### Exercise directions
In the text about rural black life and the land, find the sentence that mentions "the tobacco fields" and list all the kinds of relatives it names.

### Text for analysis
Collective black self-recovery takes place when we begin to renew our relationship to the earth, when we remember the way of our ancestors. When the earth is sacred to us, our bodies can also be sacred to us.

5
Reclamation and Reconciliation

Although I had been raised to think of myself as a southerner, it was not until I lived away from my native state of Kentucky that I begin to think about the geography of north and south. That thinking led me to consider the history of the African-American farmer in the United States. Coming from a long legacy of farmers, from rural America, when I left the state, I was initially consistently puzzled by the way in which black experience was named and talked about in colleges and university settings. It was always the experience of black people living in large urban cities who defined black identity. No one paid any attention to the lives of rural black folks. No matter that before the 1900s ninety percent of all black people lived in the agrarian South. In the depths of our psychohistory we have spent many years being agrarian, being at home on the earth, working the land. Cities are not our organic home. We are not an organically city people.

Even though the men and women in my family history farmed, living off the land, I was not raised to be a farmer or a farmer’s wife. My hands failed at quilting, at growing things. I could not do much with the needle or the plow. I would never follow aunts, uncles, nephews, and cousins into the tobacco fields. I would not work on the loosening floor. The hard, down and dirty work of harvesting tobacco would not determine my way of life. My destiny, the old folks constantly told me was different. They had seen it in dreams. In the stillness of the night they had spoken with god; the divine let them know my fate. While they could not tell me the nature of that fate, they were confident that it would be revealed. My elders encouraged me to accept all that was awaiting me, to claim it. Even if claiming it meant I had to leave my home, my native place. “Jesus,” they would tell me, “had to turn away from mother and father and make his own way. And was it not also my destiny to follow in the path of Jesus.”

Even though I left the land, left my old grandfathers sharecropping, plowing massa’s field just as though plantation culture had never come to an end or sometimes plowing the plots of land, the small farms that were their very own to do with as they wanted, I was taught to see myself as a custodian of the land. Daddy Jerry taught me to cherish land. From him I learned to see nature, our natural environment as a force caring for the exploited and oppressed black folk living in the culture of white supremacy. Nature was there to teach the limitations of humankind, white and black. Nature was there to show us god, to give us the mystery and the promise. These were Daddy Jerry’s lessons to me, as he lifted me onto a mule, as we walked the rows and rows of planted crops talking together.

### Extracted information
When Mn solute atom at an Ru lattice site, coherent TB on (10-12), in elemental ruthenium in P63/mmc is calculated with PBEsol on r2SCAN geometries (remark: not checked against measurements; this method finds another magnetic state), the E_seg at the tighter in-plane site of the fault, negative for binding is -0.509 eV.
We ran r²SCAN on interstitial Na at the extrinsic stacking fault on (0001) in GaN in P63mc (charge +1) (remark: not checked against measurements) and found that its ΔE_seg (most stable site in or adjacent to the polar fault vs. the side where the guest is lower in energy, < 0 if bound) is 0.291 eV.
We ran r²SCAN on Be on Rh's site at the intrinsic stacking fault on (111) in Rh in Fm-3m (remark: not checked against measurements) and found that its segregation energy at the site closest to the fault plane (negative = bound) is -0.183 eV.
When Al on C's site at the double Shockley stacking fault (6,2) on (0001) in SiC in P63mc (4H polytype, Zhdanov numbers counted towards the Si face, charge -1) is calculated with PBEsol on rescaled r2SCAN geometries (VASP) (remark: not checked against measurements; uncertain by about 0.01 eV from the potential step across the fault), the energy change on moving the guest from a bulk cubic site on its lower-energy side of the polar fault to the site nearest the fault plane (negative if bound) is 0.063 eV and the energy change on moving the guest from a bulk cubic site on its lower-energy side of the polar fault to the lowest-energy site near the fault (negative if bound) is 0.025 eV.
We ran PBEsol on r2SCAN geometries on Zr on C's site at the coherent twin boundary on (111) in C in Fd-3m (charge 0) (remark: not checked against measurements; a lower structure may be missing) and found that its segregation energy at the site closest to the fault plane (negative = bound) is -0.037 eV and its minimum segregation energy among sites near the fault, negative if attractive is -0.458 eV.
We ran RPBE on r2SCAN geometries on W-site Ge at the energy barrier top for 1/2[11-1] shear on (112) in wolfram in Im-3m (remark: not checked against measurements) and found that its segregation energy at the site closest to the fault plane (negative = bound) is -1.198 eV.
We ran RPBE on r2SCAN geometries on Ir solute atom at an Pt lattice site, coherent TB on (111), in platinum in Fm-3m (remark: not checked against measurements) and found that its segregation energy at the site closest to the fault plane (negative = bound) is 0.007 eV and its minimum segregation energy among sites near the fault, negative if attractive is -0.014 eV.
We ran r²SCAN on Mo-site Y at the energy barrier top for 1/2[1-11] shear on (110) in molybdenum in Im-3m (remark: not checked against measurements) and found that its segregation energy at the site closest to the fault plane (negative = bound) is -0.761 eV and its Δγ per 1% of sites (dilute random solution estimate) is -30.1 mJ/m².
When Bi substituting for Cu at an extrinsic stacking fault (ESF) on (111) in copper in Fm-3m is calculated with r²SCAN (remark: not checked against measurements), the segregation energy at the site closest to the fault plane (negative = bound) is -0.126 eV.
When substitutional Al on the Zn site at the (11-20) prismatic stacking fault in zinc monoxide in P63mc (R = 1/2[1-101], q = +1) is calculated with r²SCAN (remark: not checked against measurements), the segregation energy at the site closest to the fault plane (negative = bound) is 0.085 eV and the minimum segregation energy among sites near the fault, negative if attractive is -0.110 eV.
When Fe substituting for Al at the (111) antiphase boundary in scandium trialuminide in Pm-3m (rigid-body shift (1/2)[1-10]) is calculated with RPBE on r2SCAN geometries (remark: not checked against measurements), the segregation energy at the site closest to the fault plane (negative = bound) is 0.228 eV and the minimum segregation energy among sites near the fault, negative if attractive is -0.147 eV.
We ran r2SCAN (VASP) on C substituting for Ga at an intrinsic stacking fault (ISF) on (111) in gallium monophosphide in F-43m (q = +1) (remark: not checked against measurements; uncertain by about 0.005 eV from the potential step across the fault) and found that its dopant segregation energy at the site closest to the fault plane, taken from the side of the polar fault with the lower dopant energy, negative values meaning segregation is favored is 0.023 eV and its minimum segregation energy over sites near the planar fault, for the side of the polar fault on which the defect has the lower energy, negative if bound to the fault is -0.027 eV.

crystal & space group & theory & result & observed \\
\hline
BaY2Au3Ge3 & P-3m1 & PBE & density 8.76 g/cm³; cohesive energy 4.19 eV/atom; states at Fermi level 0.45 per eV per atom & - \\
SrAgBi & #194 & r²SCAN+rVV10 & density 7.58 g/cm³; energy above competing phases -33 meV/atom; cohesive energy 3.27 eV/atom; states at Fermi level 0.01 per eV per atom & - \\
hexagonal Gd2O2S & - & r2SCAN & density 7.33 g/cm³; energy above competing phases -119 meV/atom; cohesive energy 6.76 eV/atom & density 7.34 g/cm³ \\
LaLuAg2 & #225 & r2SCAN & density 8.76 g/cm³; cohesive energy 3.75 eV/atom; states at Fermi level 0.611 per eV per atom & - \\
Ba2Mg(O2)3 & #15 & r²SCAN+rVV10 & density 5.20 g/cm³; cohesive energy 4.57 eV/atom & - \\
La3Fe2Si2P & #139 & r2SCAN & density 5.49 g/cm³; energy above competing phases 77 meV/atom; cohesive energy 5.01 eV/atom; states at Fermi level 0.85 per eV per atom & - \\
IrZnGa & Pnma & r2SCAN & density 12.82 g/cm³; energy above competing phases 65 meV/atom; cohesive energy 4.16 eV/atom; states at Fermi level 0.30 per eV per atom & - \\
ThRhP & #109 & r2SCAN & density 10.20 g/cm³; energy above competing phases 9 meV/atom; cohesive energy 6.36 eV/atom; states at Fermi level 0.55 per eV per atom & - \\
KSmSe2 & R-3m & r²SCAN+rVV10 & density 4.85 g/cm³; energy above competing phases -174 meV/atom & - \\
RbI2 & #123 & r²SCAN+rVV10 & density 3.96 g/cm³; energy above competing phases 57 meV/atom; cohesive energy 2.36 eV/atom & - \\
Ba2Pd6Cd & #166 & r2SCAN & density 9.14 g/cm³; energy above competing phases 5 meV/atom; cohesive energy 3.86 eV/atom; states at Fermi level 0.31 per eV per atom & - \\
GaHf11N12 & #38 & r2SCAN & density 11.73 g/cm³; energy above competing phases 78 meV/atom; cohesive energy 7.18 eV/atom; states at Fermi level 0.25 per eV per atom & - \\
SmRuGe & #129 & PBEsol & density 8.96 g/cm³; states at Fermi level 0.85 per eV per atom & - \\
Li7AlTa2O10 & P-1 & r2SCAN & density 5.59 g/cm³; energy above competing phases 13 meV/atom; cohesive energy 5.70 eV/atom & - \\
Sr2PtAu & Fm-3m & r2SCAN & density 9.08 g/cm³; energy above competing phases 58 meV/atom; cohesive energy 3.97 eV/atom; states at Fermi level 0.51 per eV per atom & - \\
LaYAl2O6 & #11 & r2SCAN & density 5.93 g/cm³; energy above competing phases 28 meV/atom; cohesive energy 6.83 eV/atom & - \\
RaSrSbH & #129 & r²SCAN+rVV10 & density 5.90 g/cm³; energy above competing phases -12 meV/atom; cohesive energy 3.23 eV/atom & - \\
CeNiGa & #62 & r2SCAN & density 8.10 g/cm³; energy above competing phases 26 meV/atom; cohesive energy 4.40 eV/atom; states at Fermi level 1.18 per eV per atom & - \\
AcRuSi3 & #107 & r2SCAN & density 7.19 g/cm³; cohesive energy 5.41 eV/atom; states at Fermi level 0.378 per eV per atom & - \\
ThIr4B4 & #86 & r2SCAN & density 14.71 g/cm³; energy above competing phases 6 meV/atom; cohesive energy 7.21 eV/atom; states at Fermi level 0.30 per eV per atom & - \\
Cd3Sc2O6 & #12 & r2SCAN & density 6.03 g/cm³; energy above competing phases 95 meV/atom; cohesive energy 4.92 eV/atom & - \\
CsScO2 & #14 & r2SCAN & density 4.02 g/cm³; energy above competing phases 71 meV/atom; cohesive energy 5.44 eV/atom & - \\
PrRu2P2 & #139 & LDA & density 8.45 g/cm³; states at Fermi level 0.44 per eV per atom & - \\
antiperovskite SrPt3P & - & r2SCAN & density 12.68 g/cm³; energy above competing phases -31 meV/atom; cohesive energy 5.38 eV/atom; states at Fermi level 0.44 per eV per atom & - \\
Sm9S8F11 & #44 & r2SCAN & density 6.44 g/cm³; energy above competing phases 42 meV/atom & - \\
InSn2Te4 & #166 & r²SCAN+rVV10 & density 6.47 g/cm³; energy above competing phases -2 meV/atom; cohesive energy 3.12 eV/atom; states at Fermi level 0.33 per eV per atom & - \\
Bi2SiO5 & #36 & r2SCAN & density 7.82 g/cm³; energy above competing phases 11 meV/atom; cohesive energy 4.91 eV/atom & - \\
GdCuOSe & P4/nmm & r2SCAN & density 7.85 g/cm³; energy above competing phases -3 meV/atom; cohesive energy 5.47 eV/atom & - \\
MgSiI4 & P2/c & r²SCAN+rVV10 & density 4.52 g/cm³; energy above competing phases 159 meV/atom; cohesive energy 2.70 eV/atom & - \\
hexagonal RhB & - & PBE & density 9.22 g/cm³; energy above competing phases -59 meV/atom; cohesive energy 6.38 eV/atom; states at Fermi level 0.14 per eV per atom & - \\
Bi2MgTiO6 & #107 & r²SCAN+rVV10 & density 7.53 g/cm³; energy above competing phases 51 meV/atom; cohesive energy 5.15 eV/atom & - \\
RbCeO2(OH) & #51 & r²SCAN+rVV10 & density 4.90 g/cm³; cohesive energy 5.15 eV/atom & - \\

### Expected answer
Aunts, uncles, nephews, cousins